Introduction

Numerous techniques to estimate transport properties have been published. In this book, there are separate sections that address empirical estimation and corresponding–states methods. Sometimes a method clearly falls into one of these categories, but often the distinction between these categories is not clear–cut, and, in fact, many methods possess both corresponding–states and empirical features. Empirical correlations that lead to tabulations of constants for individual compounds are not presented in this chapter. Rather, those methods that would be considered empirical estimation methods are summarized. Methods to estimate viscosity and thermal conductivities of pure materials are presented first, followed by a discussion of diffusion coefficients.
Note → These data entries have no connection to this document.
We ran EAM (force field) on L10 iron platinum (P4/mmm) and found that its incompressibility is 214 GPa. Experiment gives FePt (L1_0 tetragonal, P4/mmm) a bulk modulus of 231 GPa (300 K, high-pressure synchrotron powder XRD). We ran PET-MAD-S 1.6 (machine-learned potential) on C5 Hf2 Ta3 (C2/m) and found that its incompressibility is 242 GPa. When Cu2InAlO4 (P-3m1) is calculated with GGA-PBE, the incompressibility is 138 GPa. When Cd1 Pb1 Se1 Te1 (R3m) is calculated with rVV10, the incompressibility is 23 GPa. When LaAlGe (I41md) is calculated with SevenNet-l3i5 (machine-learned potential), the incompressibility is 77 GPa. When ReO3-type tungsten trioxide is calculated with AM05, the incompressibility is 245 GPa. As measured, WO3 (P21/c) has a bulk modulus of 27 GPa. When TaW2N3 (R32) is calculated with PET-OMat-S (machine-learned potential), the incompressibility is 345 GPa. We ran PET-MAD-S 1.6 (machine-learned potential) on Ge1 Ru4 Sn3 (R3) and found that its incompressibility is 140 GPa. We ran PET-OMAD-S (machine-learned potential) on SnNb2CGe2 (I-4m2) and found that its incompressibility is 72 GPa. We ran SevenNet-l3i5 (machine-learned potential) on Zr2MoN3 (Immm) and found that its incompressibility is 257 GPa. When Bi1 Br1 Zn2 (R3m) is calculated with DFT-LDA, the incompressibility is 36 GPa. We ran GGA-PBE on Fe1 Ge1 Ir2 Ni4 (P4/mmm) and found that its incompressibility is 217 GPa.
Computed values

Rh thermal ALD on Rh(211) (precursor: Rh(C5H5)(C2H4)2, reactant: H₂), doses: 10 Pa for 2 s then 100 Pa for 10 s, with 5 s purges by a mean-field microkinetic model on r2SCAN+rVV10//rev-vdW-DF2 (worse than guessing on published processes) (remark: this model missed its lab check; every site acts as a step edge in the model; the precursor already loosens a ligand as it lands; the model has no sink for the precursor's carbon, so any that stays limits growth; the slab's lower magnetic state isn't used; no growth of Rh; that may be false, as this functional puts deposition too far uphill; not yet steady) -> net Rh growth per cycle at 100 °C 0.00 atoms/nm²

Calculated properties

Calculations on HgN6 in P21/c, monoclinic ((100) plane strained biaxially by +1.5%, remaining dimensions unchanged) with rev-vdW-DF2 yield a directional harmonic mean hole mass ⟨1/mh*⟩⁻¹ of 2.572 mₑ, an E(ε) − E(0) of 0.160 meV per atom and an average in-plane stress (σxx + σyy)/2 (tensile > 0) of 0.326 GPa.

Calculations on Al2K2S3Te in C2, monoclinic with GGA-PBEsol (remark: doubtful) yield a directional harmonic mean hole mass ⟨1/mh*⟩⁻¹ of 1.005 mₑ.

Calculated properties

BLYP run on Ba2SH2 (P-3m1, No. 164), 8 GPa (remark: without LO-TO splitting) finished: highest zone-center phonon frequency = 872 cm-1
DFT (r2SCAN) run on Ir2PtAl4 (R-3m, No. 166) (remark: without LO-TO splitting) finished: highest zone-center phonon frequency = 372 cm-1
PET-OMat-S (machine-learned potential) run on In2GaP2Sb (P3m1, No. 156) (remark: without LO-TO splitting) finished: highest zone-center phonon frequency = 307 cm-1
PET-OMat-S (machine-learned potential) run on Hf2Ge (I4/mcm, No. 140), -2% (001) biaxial strain (remark: without LO-TO splitting) finished: highest zone-center phonon frequency = 247 cm-1
PET-OMAD-S+D3(BJ) (machine-learned potential) run on ordered Mg0.25Hg0.25Zn0.5S (P-4m2, No. 115) (remark: without LO-TO splitting) finished: highest zone-center phonon frequency = 395 cm-1
MACE-MPA-0 (machine-learned potential) run on TaCrC (P3m1, No. 156) (remark: without LO-TO splitting) finished: highest zone-center phonon frequency = 505 cm-1
PET-MAD-S 1.6+D3(BJ) (machine-learned potential) run on Cs2CaH2F2 (I4/mmm), at 1 GPa (remark: without LO-TO splitting) finished: highest zone-center phonon frequency = 1018 cm-1
DFT (r2SCAN) run on HgZn4Te5 (R3m), +3% uniaxial strain along [1-100] (remark: without LO-TO splitting) finished: highest zone-center phonon frequency = 193 cm-1
DFT (PBEsol) run on LaCo2Ga2 (I4/mmm, No. 139) (remark: without LO-TO splitting) finished: highest zone-center phonon frequency = 286 cm-1
DFT (PBEsol) run on Fe2Sb2O7 (C2/m, No. 12), using the Fe2As2O7 cell parameters (remark: without LO-TO splitting) finished: highest zone-center phonon frequency = 978 cm-1
vdW-DF3-opt1 run on NaAgLiSb (P6_3mc, No. 186), +1% (0001) biaxial strain (remark: without LO-TO splitting) finished: highest zone-center phonon frequency = 316 cm-1
DFT (LDA) run on rock-salt gallium monotelluride, ε = -3% along [111], all other strain components zero (remark: without LO-TO splitting) finished: highest zone-center phonon frequency = 107 cm-1; vs measured: unstrained GaTe (C2/m): highest zone-centre phonon = 284 cm⁻¹ (Raman scattering)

Finally, methods to estimate the viscosity and thermal conductivity of mixtures are discussed. Within each of these five categories, empirical estimation techniques find their greatest application for low–pressure gases and gaseous mixtures. The dense fluid region is generally described by corresponding–states methods. A complete listing of all methods is not given; for more detail, the reader is referred to Reid et al. (1987). There, examples are presented that frequently make the methods easier to use than do the original papers. Methods that have appeared since 1987 are also summarized in this chapter.

Viscosity of pure fluids

Viscosity of pure gases

Three methods are presented by Reid et al. (1987) to estimate the viscosity of a pure gas at low pressure; all require the critical temperature and dipole moment.